Use Case: Distributed Encoding
While virtual video files were initially built to remux DASH to Progressive instantly, we have found many other uses for them. Distributed encoding is one example.
With distributed encoding, a large video is broken into smaller chunks that can be processed in parallel. The outputs for each chunk are then combined together to produce one logical output. In doing so, even long videos (e.g., multi-hour live broadcasts) or high-resolution content (e.g., 8k stereoscopic Oculus) can be processed much faster than in serial encoding.
With virtual video files, this process can be done seamlessly, without any single host having to materialize the entire output file.
First, we analyze the source file to be processed and identify the key frames to be used as chunking points. For each chunk, we construct a virtual video file to refer to just those samples contained within the chunk.
Second, we can process each chunk in parallel. Because the virtual chunk refers only to the samples we want to process, we download the exact set of bytes we need from the original source.

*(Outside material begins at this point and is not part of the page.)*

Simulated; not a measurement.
{"formula": "MgZr3P4", "space_group": "P2/c", "property": "orbital make-up of the electronic states", "method": {"name": "r²SCAN, with Löwdin's projections of the states", "program": "our DFT code", "known_error": "In our tests on 61 crystals, our DFT code and VASP agreed within 0.05 eV on a centre and 1 point on a share nine times in ten, but another choice of orbitals often changes a share by 10 to 60% of itself, and typically moves a centre by 0.1 eV, or by 0.3 for an early metal's d and 0.7 for a metal's p."}, "notes": ["Our DFT code projects the states on free atoms' orbitals, made orthogonal by Löwdin's method, and our own script averages over energy, so counts and shares are approximate.", "A shell's centre is the mean energy of the middle 80% of its filled states, over all its element's atoms, and its marks are the means around their 10% and 90% points. Its count includes its share of the bonds, so a formally empty shell has one too.", "Energies are from the Fermi level, and states are counted down to −17 eV. A shell may have gaps between its marks, so its centre is a mean and needn't be a level. Weight in a distant band can pull a mark far out, and the centre too.", "Densities of states are of both spins, and are converged to about 5%, except beside narrow peaks and in dips. Those at the Fermi level are averaged over about 0.1 eV, so beside a steep edge they take in its tail.", "The rest of the states lies in shells that aren't named, such as most elements' outer s, or in no orbital, as between the atoms. Most metals' empty p shells aren't projected on, so their neighbours' counts and shares take in part of that weight."], "structure": {"cell": {"a": 6.506, "b": 7.506, "c": 6.482, "beta": 109.42}, "sites": [["Mg", "2e", 0, 0.1168, 0.25], ["Zr", "2e", 0, 0.6211, 0.25], ["Zr", "2f", 0.5, 0.3778, 0.25], ["Zr", "2f", 0.5, 0.8735, 0.25], ["P", "4g", 0.249, 0.3715, 0.4978], ["P", "4g", 0.2497, 0.1265, 0.0021]], "relaxed_in": "r²SCAN", "starting_structure": "a calculated one from the Alexandria database"}, "values": {"filled_shells": {"Zr 4d": {"electrons_per_atom": 3.0, "centre_eV": null, "lower_mark_eV": null, "upper_mark_eV": -0.6}, "P 3p": {"electrons_per_atom": 4.1, "centre_eV": -3.57, "lower_mark_eV": -5.3, "upper_mark_eV": -1.8}}, "states_at_the_fermi_level_per_eV_per_atom": 0.36, "mean_states_per_eV_per_atom_in_ranges_from_the_fermi_level": {"−1.5 to 0 eV": 0.21, "−0.3 to 0 eV": 0.34, "0 to 0.3 eV": 0.3, "0 to 1.5 eV": 0.48}, "shares_at_the_fermi_level_percent": {"Zr 4d": 75, "P 3p": 17, "the rest": 8}, "states_at_the_fermi_level_per_eV_per_atom_of_its_element": {"Zr 4d": 0.72, "P 3p": 0.12}}, "ground_state": {"method": "r²SCAN", "program": "our DFT code", "energy_above_hull_meV_per_atom": 30, "magnetic_order": "none"}, "notes_on_the_results": {"notes": ["Part of Zr 4d lies far down, among the s bands, which pull its lower mark down to −8.6 eV, and can pull its centre too, which comes out at −3.49 eV, so neither is given as a value.", "Within 1.5 eV of the Fermi level the density of states, per eV and atom and averaged over about 0.1 eV, is highest (0.76) at +1.45 eV. Within 1.5 eV of the Fermi level it is lowest (0.13) at −1.05 eV."]}, "run_times": {"this_property": ["Our DFT code, r²SCAN single point with density of states (16 atoms, 180 k-points, 1,089-point k-mesh for the density of states): 39 s on 16 vCPUs (AMD EPYC)."]}}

Lastly, we can construct one more virtual video file to combine the results of each chunk. This video file can make the disparate chunks, stored in different locations, available as one logical, final output.
FFmpeg, FFUSE, and FUSE
Virtual video files are a powerful abstraction to enable us to access video data, but one more tool is needed to make them easy to use—we need a way to connect virtual video files and Meta’s internal blob storage systems to the Swiss Army Knife of video processing, FFmpeg.

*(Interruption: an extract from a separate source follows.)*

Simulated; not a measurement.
{"formula": "HfRh6Ga5", "space_group": "Cmmm", "property": "plasma frequency and Fermi velocity", "method": {"name": "r²SCAN", "program": "The DFT code and BoltzTraP2 26.3.1", "known_error": "In our tests on 28 metals, its plasma frequencies missed the measured ones by 13% in the median and were mostly too high, most of all in the magnets Fe and FeSn, at 1.7 and 2.6 times the measured."}, "notes": ["BoltzTraP2 interpolated the bands from 551 irreducible k-points. The sums over the Fermi surface are at 300 K, without spin–orbit coupling. The plasma frequency is Drude's, unscreened. All electrons are taken to have one mean free path λ, which isn't calculated. Correlations that make electrons heavier are left out."], "values": {"plasma_frequency_eV": 3.86, "rms_fermi_velocity_1e5_m_per_s": 5.54, "resistivity_times_mean_free_path_1e-16_ohm_m2": 18.9, "lowest_plasma_frequency_eV": 2.92, "highest_plasma_frequency_eV": 5.04, "resistivity_times_mean_free_path_along_best_axis_1e-16_ohm_m2": 10.7, "resistivity_times_mean_free_path_along_worst_axis_1e-16_ohm_m2": 34.1}, "structure": {"cell": {"a": 4.19, "b": 12.565, "c": 6.443}, "sites": [["Hf", "2a", 0, 0, 0], ["Rh", "4l", 0, 0.5, 0.2635], ["Rh", "8n", 0, 0.1699, 0.2552], ["Ga", "2d", 0, 0, 0.5], ["Ga", "4i", 0, 0.333, 0], ["Ga", "4j", 0, 0.335, 0.5]], "relaxed_in": "r²SCAN", "starting_structure": "a calculated one from the Alexandria database"}, "ground_state": {"method": "r²SCAN", "program": "dft", "energy_above_hull_meV_per_atom": 6, "magnetic_order": "none"}, "notes_on_the_results": {"notes": ["The plasma frequency is 5.04 eV along c, 3.29 along a and 2.92 along b, with a root mean square of 3.86. On their own k-mesh, these sums have 0.26 states per eV and atom at the Fermi level.", "The resistivity times λ is 10.7 × 10⁻¹⁶ Ω m² along c, 27.7 along a and 34.1 along b, with a harmonic mean of 18.9."]}, "run_times": {"this_property": ["r²SCAN single point with band energies, 5 runs (12 atoms, 300 k-points): from 12 s (bands at 88 k-points) to 26 s (bands at 551 k-points) on 16 vCPUs (AMD EPYC), summing to 99 s.", "BoltzTraP2, band interpolation and Boltzmann transport, 3 runs (12 atoms, 5 bands): from 5 s (88 irreducible k-points) to 7 s (220 irreducible k-points) on 4 vCPUs (Intel Xeon), summing to 18 s.", "Together these used 28 vCPU-minutes."]}}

For many years now, Meta’s answer to this problem has been FFUSE, which gets its name from the Linux Kernel FUSE, or “Filesystem in User Space.” Much like FUSE, the idea is to have a custom file protocol that can be used by FFmpeg but written outside of the FFmpeg source tree itself. The result is a relatively stable, unchanging piece of code built into FFmpeg and an external file handler implementation.

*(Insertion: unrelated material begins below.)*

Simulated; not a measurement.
{"formula": "Sc2Ni2Ga", "space_group": "Immm", "property": "plasma frequency and Fermi velocity", "method": {"name": "r²SCAN", "program": "The DFT code and BoltzTraP2 26.3.1", "known_error": "In our tests on 28 metals, its plasma frequencies missed the measured ones by 13% in the median and were mostly too high, most of all in the magnets Fe and FeSn, at 1.7 and 2.6 times the measured."}, "notes": ["BoltzTraP2 interpolated the bands from 1024 irreducible k-points. The sums over the Fermi surface are at 300 K, without spin–orbit coupling. The plasma frequency is Drude's, unscreened. All electrons are taken to have one mean free path λ, which isn't calculated. Correlations that make electrons heavier are left out."], "structure": {"cell": {"a": 4.079, "b": 5.107, "c": 7.561}, "sites": [["Sc", "4i", 0, 0, 0.2972], ["Ni", "4g", 0, 0.2691, 0], ["Ga", "2b", 0, 0.5, 0.5]], "relaxed_in": "r²SCAN", "starting_structure": "a calculated one from the Open Quantum Materials Database"}, "values": {"plasma_frequency_eV": 4.06, "rms_fermi_velocity_1e5_m_per_s": 4.19, "resistivity_times_mean_free_path_1e-16_ohm_m2": 13.4, "lowest_plasma_frequency_eV": 2.3, "highest_plasma_frequency_eV": 5.3, "resistivity_times_mean_free_path_along_best_axis_1e-16_ohm_m2": 9.16, "resistivity_times_mean_free_path_along_worst_axis_1e-16_ohm_m2": 35.8}, "ground_state": {"method": "r²SCAN", "program": "dft", "energy_above_hull_meV_per_atom": 0, "magnetic_order": "none"}, "notes_on_the_results": {"notes": ["The plasma frequency is 5.30 eV along a, 4.02 along c and 2.30 along b, with a root mean square of 4.06. On their own k-mesh, these sums have 0.57 states per eV and atom at the Fermi level.", "The resistivity times λ is 9.16 × 10⁻¹⁶ Ω m² along a, 11.6 along c and 35.8 along b, with a harmonic mean of 13.4."]}, "run_times": {"this_property": ["r²SCAN single point with band energies, 4 runs (5 atoms, 576 k-points): from 13 s (bands at 152 k-points) to 20 s (bands at 476 k-points) on 4 vCPUs (AMD EPYC), summing to 71 s.", "r²SCAN single point with band energies (5 atoms, 576 k-points, bands at 1,024 k-points): 10 s on 16 vCPUs (AMD EPYC).", "BoltzTraP2, band interpolation and Boltzmann transport, 3 runs (5 atoms): from 4 s (4 bands, 152 irreducible k-points) to 9 s (5 bands, 1,024 irreducible k-points) on 4 vCPUs (AMD EPYC), summing to 18 s.", "Together these used 8.6 vCPU-minutes."]}}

Much like FUSE, this lets us quickly iterate on the file-protocol implementation, in any programming language, and release updates separate from FFmpeg itself.
To do this requires three pieces of code:
First, a URLProtocol implementation built into FFmpeg. This URLProtocol handles all ffuse:// URIs.
Second, the URLProtocol simply loads a shared object containing the true implementation for each file operation, and proxies the requests:
Finally, the true implementation for the file handler interface is provided in any language. At Meta, we use C++:
Putting this all together, we are able to directly connect FFmpeg to both virtual video files, as well as our own internal custom-blob stores.
The future: FUSE
While FFUSE has served us well for years now, FUSE proper is our new long-term direction.
Building a FUSE filesystem has a fairly steep up-front engineering cost, and when things go wrong, they can go terribly wrong. Avoiding process hangs, file system lock-up, poor quality of service, and hard-to-debug errors requires a fair amount of care and planning. We initially built FFUSE for these reasons—it provides a much tighter integration with FFmpeg and much simpler, easier-to-understand failure modes. A known devil is better than an unknown angel.
However, FUSE proper offers many advantages over FFUSE:
- Interoperability: FUSE works with any binary, not just FFmpeg / FFprobe.
- Kernel Page Cache: FUSE can fully utilize system memory, in a safe and reclaimable fashion. In typical scenarios this offers more optimal caching and performance.
- Simplicity: With FUSE, everything is a file. This offers simplicity and flexibility in building out new use cases, reading inputs, and writing outputs. This can be a double-edged sword, hiding the details of IO behind another layer of abstraction, but is offset by increased developer efficiency.
Working with videos at Meta is both a fantastic challenge and source for inspiration. Out of the need to reduce storage costs, we’ve built technologies such as virtual video files and FFUSE that make the rest of our stack simpler, more efficient, and more agile. By investing in tooling and abstractions like the ones described in this blog post, we can solve ever more complex problems—and so can you!